Would you copy only the lines below, beginning with the one that contains "uniaxial strain along" and running through the last entry line?
*** DATASET EXTRACT Section Begins ***
{"compound": "Ge7C", "space_group": "P-43m", "method": "PBEsol", "atomic volume [Å³ per atom]": 19.7}
{"compound": "Mo₃P", "space_group": "I4̄2m, tetragonal", "system": "-3.6% biaxial strain in the (001) plane, other dimensions held", "method": "r2SCAN", "DOS near E_F (about ±0.4 eV) [states/eV per atom]": 0.604, "strain energy per atom [meV/atom]": 81.31, "⟨σ_∥⟩ (tension positive) [GPa]": -27.02}
{"compound": "ScGaO3", "space_group": "Cm", "system": "-2.4% biaxial strain in the (010) plane, other dimensions held", "method": "PBE", "strain energy per atom [meV/atom]": 15.09, "⟨σ_∥⟩ (tension positive) [GPa]": -9.012}
{"compound": "B₂PN", "space_group": "P4̄m2, tetragonal", "method": "GFN1-xTB (tight binding)", "lowest Γ-point phonon frequency excluding acoustic modes (imaginary reported as negative) [cm^-1]": 387.7}
{"compound": "Cd₂AuAg", "space_group": "Fm3̄m, cubic", "method": "r2SCAN", "lowest Γ-point phonon frequency excluding acoustic modes (imaginary reported as negative) [cm^-1]": 79.43}
{"compound": "ordered InP₀.₆Sb₀.₄", "space_group": "I4̄m2, tetragonal", "method": "SevenNet-0 (machine-learned potential)", "atomic volume [Å³ per atom]": 30.3}
{"compound": "Ti₃Ta₂Nb₃C₄", "space_group": "P3m1, trigonal", "method": "AM05", "DOS near E_F (about ±0.4 eV) [states/eV per atom]": 0.702}
{"compound": "InGa4BN6", "space_group": "P3m1", "method": "MACE-MPA-0 (machine-learned potential)", "remark": "without LO-TO splitting", "highest-frequency Γ mode without LO–TO splitting [cm^-1]": 1025}
{"compound": "NbP", "space_group": "I41md", "system": "+1.5% biaxial strain in the (100) plane", "method": "PBE", "remark": "without LO-TO splitting", "highest-frequency Γ mode without LO–TO splitting [cm^-1]": 377, "observed": "unstrained NbP (non-centrosymmetric body-centred tetragonal (NbAs type), I41md): highest zone-centre phonon 389.2 cm⁻¹ (single crystal, 300 K, polarized micro-Raman)"}
{"compound": "cubic LaAlO₃", "system": "-2% biaxial strain in the (001) plane", "method": "revPBE+D3(BJ)", "remark": "without LO-TO splitting", "highest-frequency Γ mode without LO–TO splitting [cm^-1]": 751}
{"compound": "AlB₃N₄", "space_group": "Pmm2, orthorhombic", "method": "SevenNet-0 (machine-learned potential)", "remark": "doubtful: it includes the strain energy of another functional's geometry", "formation energy from the elements [eV/atom]": -0.91}
{"compound": "BiPTe", "space_group": "P3m1, trigonal", "method": "optB88-vdW", "remark": "doubtful: it includes the strain energy of another functional's geometry", "formation energy from the elements [eV/atom]": 0.10}
{"compound": "InGa₂P₃", "space_group": "Cmc2₁, orthorhombic", "system": "+2% uniaxial strain along [100]", "method": "PW91", "atomic volume [Å³ per atom]": 23.2}
{"compound": "Al₃P₂As", "space_group": "Pmn2₁, orthorhombic", "method": "r2SCAN", "atomic volume [Å³ per atom]": 21.3}
{"compound": "Al₃NSb₂", "space_group": "Immm, orthorhombic", "method": "rev-vdW-DF2", "atomic volume [Å³ per atom]": 19.3}
{"compound": "Co₂CrO₅", "space_group": "Cmcm, orthorhombic", "method": "PBE+U", "largest local magnetic moment (spin contribution) [Bohr magnetons]": 2.590}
*** DATASET EXTRACT Section Ends ***
▶ EXERCISE ANSWER:
{"compound": "InGa₂P₃", "space_group": "Cmc2₁, orthorhombic", "system": "+2% uniaxial strain along [100]", "method": "PW91", "atomic volume [Å³ per atom]": 23.2}
{"compound": "Al₃P₂As", "space_group": "Pmn2₁, orthorhombic", "method": "r2SCAN", "atomic volume [Å³ per atom]": 21.3}
{"compound": "Al₃NSb₂", "space_group": "Immm, orthorhombic", "method": "rev-vdW-DF2", "atomic volume [Å³ per atom]": 19.3}
{"compound": "Co₂CrO₅", "space_group": "Cmcm, orthorhombic", "method": "PBE+U", "largest local magnetic moment (spin contribution) [Bohr magnetons]": 2.590}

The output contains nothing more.